Note 6 Stockholder’s Equity

 

Common stock:

 

During the quarters ended January 1, 2012 and January 2, 2011 there were no new issues of common or preferred stock.

   

On June 22, 2011, our shareholders approved an amendment to our articles of incorporation to increase our authorized shares of common stock to 2 billion. This amendment was the subject of a Definitive Information Statement on Scheduled 14C which was filed with the SEC on September 23, 2011 and filed with the Secretary of State of the State of Delaware on November 23, 2011.

 

On April 14, 2011 Optex filed a Registration Statement on Form S-1 which provides for the sale of up to 25,000,000 shares of our common stock at a fixed price (currently anticipated to be $0.01 per share), which will trigger the ratchet provision of the Series A preferred stock and reduce the conversion price to $0.01 per share. The S-1 also contemplates a reduction in the warrant exercise price to $0.01 per share for the 2009 private placement investors and a waiver of accrued dividends from the Series A preferred shareholders. The Registration Statement on Form S-1 is currently in the review process with the Commission.

 

Series A preferred stock

 

Optex Systems Holdings has filed a Certificate of Designation with the Secretary of State of the State of Delaware authorizing a series of preferred stock, under its articles of incorporation, known as “Series A preferred stock”. The Certificate of Designation sets forth the following terms for the Series A preferred stock: (i) number of authorized shares: 1,027; (ii) per share stated value: $6,000; (iii) liquidation preference per share: stated value; (iv) conversion price: $0.15 per share as adjusted from time to time; and (v) voting rights: votes along with the common stock on an as converted basis with one vote per share.

 

The Series A preferred stock entitles the holders to receive cumulative dividends at the rate of 6% per annum, payable in cash at the discretion of Board of Directors.
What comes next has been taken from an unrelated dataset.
Simulation summary

When scheelite-type BaMoO4 (I41/a) is calculated with r2SCANh (remark: the highest of several in any direction), the LO phonon frequency at Γ is 930 cm-1.
When rock salt EuS is calculated with RPBE (remark: the same as its TO mode, since it is a metal in this method), the LO phonon frequency at Γ is 175 cm-1. In the lab, EuS (Fm-3m) shows a zone-centre LO phonon of 266 cm⁻¹ (300 K).
We ran r2SCAN+D3 on K3SbS4 (Cmc21) (remark: the highest of several in any direction) and found that its LO phonon frequency at Γ is 390 cm-1.
When tetragonal BiOBr (P4/nmm, no. 129) is calculated with r2SCAN+D4 (remark: the highest of several in any direction), the LO phonon frequency at Γ is 525 cm-1.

Each share of preferred stock is immediately convertible into common shares at the option of the holder which entitles the holder to receive the equivalent number of common shares equal to the stated value of the preferred shares divided by the conversion price, which was initially set at $0.15 per share.

 

Holders of preferred shares receive preferential rights in the event of liquidation. Additionally the preferred stock shareholders are entitled to vote together with the common stock on an “as-converted” basis.

 

As of the three months ended January 1, 2012 and January 2, 2011, Optex Systems Holdings recorded preferred dividends payable of $107 and $101 thousand, respectively. As of July 3, 2011, the preferred shareholders agreed to waive the past dividends in arrears through July 3, 2011 of $884 thousand in exchange for an increase in the stated value to $6,830.64.  According to the agreement, future dividends related to the preferred shares were also to be waived pending approval of the S1- filing.As of January 1, 2012 there was a total of$ 213 thousand of dividends in arrears on Series A preferred shares pending approval of the S-1 filing.